MSS SIP over TCP problem

574 views
Skip to first unread message

Krzysztof Mioduszewski

unread,
Feb 8, 2013, 7:30:30 AM2/8/13
to mobicent...@googlegroups.com
Hi, 

I have encountered a really strange problem with the latest mss (mss-2.0.0.FINAL-jboss-as-7.1.2.Final-1349104459). I implemented a regular B2BUA and everything works fine in case of SIP over UDP communication for both legs. 
I've switched A leg transport to TCP. After server restart for about 4-5 minutes everything works fine - calls are established and disconnected properly. After these 4 minutes if B side is terminating an ongoing call (sends BYE over UDP). There's no BYE sent to A from mss. There's no error in mss logs. I can only see the following warnings:

13:46:08,783 WARN  [gov.nist.javax.sip.stack.NioTcpMessageChannel] (SIP-TCP-Core-PipelineThreadpool-10) [2] Old socket different than new socket on channel tcp:10.203.9.66:5060java.nio.channels.SocketChannel[closed] java.nio.channels.SocketChannel[connected local=/<mss_ip>:47172 remote=<scscf_url>/<scscf_ip>:5060]
13:46:08,784 WARN  [gov.nist.javax.sip.stack.NioTcpMessageChannel] (SIP-TCP-Core-PipelineThreadpool-10) Old socket local ip address null
13:46:08,785 WARN  [gov.nist.javax.sip.stack.NioTcpMessageChannel] (SIP-TCP-Core-PipelineThreadpool-10) Old socket remote ip address null
13:46:08,785 WARN  [gov.nist.javax.sip.stack.NioTcpMessageChannel] (SIP-TCP-Core-PipelineThreadpool-10) New socket local ip address /<mss_ip>:47172
13:46:08,785 WARN  [gov.nist.javax.sip.stack.NioTcpMessageChannel] (SIP-TCP-Core-PipelineThreadpool-10) New socket remote ip address <scscf_url>/<scscf_ip>:506
13:46:08,785 WARN  [gov.nist.javax.sip.stack.NioTcpMessageChannel] (SIP-TCP-Core-PipelineThreadpool-10) There was no exception for the retry mechanism so we keep going <scscf_ip>:5060

In the trace I can see that one TCP sessions is started before the initial INVITE is sent. This session is used for establishing the call (src ip: scscf_ip, src port: 58342, dest ip: mss_ip, dest_port: 5060). When the BYE over UDP is received another TCP session is established (src ip: mss_ip, src port: 47172, dest ip: scscf_ip, dest port: 5060). I can see this socket using netstat. But nothing is sent over it. (In the first 4 minutes after restart BYE is sent over this second socket).

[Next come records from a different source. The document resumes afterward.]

128
Lattice="8.7549 8.7549 8.7549 8.7549 -8.7549 -8.7549 -8.7549 8.7549 -8.7549" pbc="T T T"
Zr 2.189 -2.189 -13.132
Al 0 0 -13.132
Zr -2.189 2.189 -13.132
Zr 2.189 2.189 -13.132
Zr 4.377 -2.189 -10.944
Zr 2.189 0 -10.944
Zr 0 2.189 -10.944
Zr 4.377 2.189 -10.944
Zr -2.189 4.377 -10.944
Zr 2.189 4.377 -10.944
Zr 6.566 -6.566 -8.755
Al 4.377 -4.377 -8.755
Zr 2.189 -2.189 -8.755
Zr 6.566 -2.189 -8.755
Al 0 0 -8.755
Al 4.377 0 -8.755
Zr -2.189 2.189 -8.755
Zr 2.189 2.189 -8.755
Zr 6.566 2.189 -8.755
Al -4.377 4.377 -8.755
Al 0 4.377 -8.755
Al 4.377 4.377 -8.755
Zr -6.566 6.566 -8.755
Zr -2.189 6.566 -8.755
Zr 2.189 6.566 -8.755
Zr 6.566 6.566 -8.755
Zr 8.755 -6.566 -6.566
Zr 6.566 -4.377 -6.566
Zr 4.377 -2.189 -6.566
Zr 8.755 -2.189 -6.566
Zr 2.189 0 -6.566
Zr 6.566 0 -6.566
Zr 0 2.189 -6.566
Zr 4.377 2.189 -6.566
Zr 8.755 2.189 -6.566
Zr -2.189 4.377 -6.566
Zr 2.189 4.377 -6.566
Zr 6.566 4.377 -6.566
Zr -4.377 6.566 -6.566
Zr 0 6.566 -6.566
Zr 4.377 6.566 -6.566
Zr 8.755 6.566 -6.566
Zr -6.566 8.755 -6.566
Zr -2.189 8.755 -6.566
Zr 2.189 8.755 -6.566
Zr 6.566 8.755 -6.566
Al 4.377 -4.377 -4.377
Al 8.755 -4.377 -4.377
Zr 2.189 -2.189 -4.377
Zr 6.566 -2.189 -4.377
Zr 10.944 -2.189 -4.377
Al 0 0 -4.377
Al 4.377 0 -4.377
Al 8.755 0 -4.377
Zr -2.189 2.189 -4.377
Zr 2.189 2.189 -4.377
Zr 6.566 2.189 -4.377
Zr 10.944 2.189 -4.377
Al -4.377 4.377 -4.377
Al 0 4.377 -4.377
Al 4.377 4.377 -4.377
Al 8.755 4.377 -4.377
Zr -2.189 6.566 -4.377
Zr 2.189 6.566 -4.377
Zr 6.566 6.566 -4.377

I've also changed B leg transport to TCP and the situation is similar. First 4 minutes after restart everythings fine. After that while establishing a call the second INVITE (to B) is also not sent over open socket with similar log output.

Any advice how to solve this?

BR,
Krzysiek

Jose

unread,
Feb 8, 2013, 4:59:48 PM2/8/13
to mobicent...@googlegroups.com
Hello, Krzysztof,

The first TCP connection is between S-CSCF:58342 - MSS:5060 (this means INVITE is sent by the S-CSCF to MSS). The new TCP connection is between MSS:47172 - S-CSCF:5060. So, for some reason mss thinks that the outgoing BYE for the B leg must be forcefully sent to the port 5060 in the S-CSCF, instead of using the existing TCP connection. Perhaps the initial incoming INVITE misses some info.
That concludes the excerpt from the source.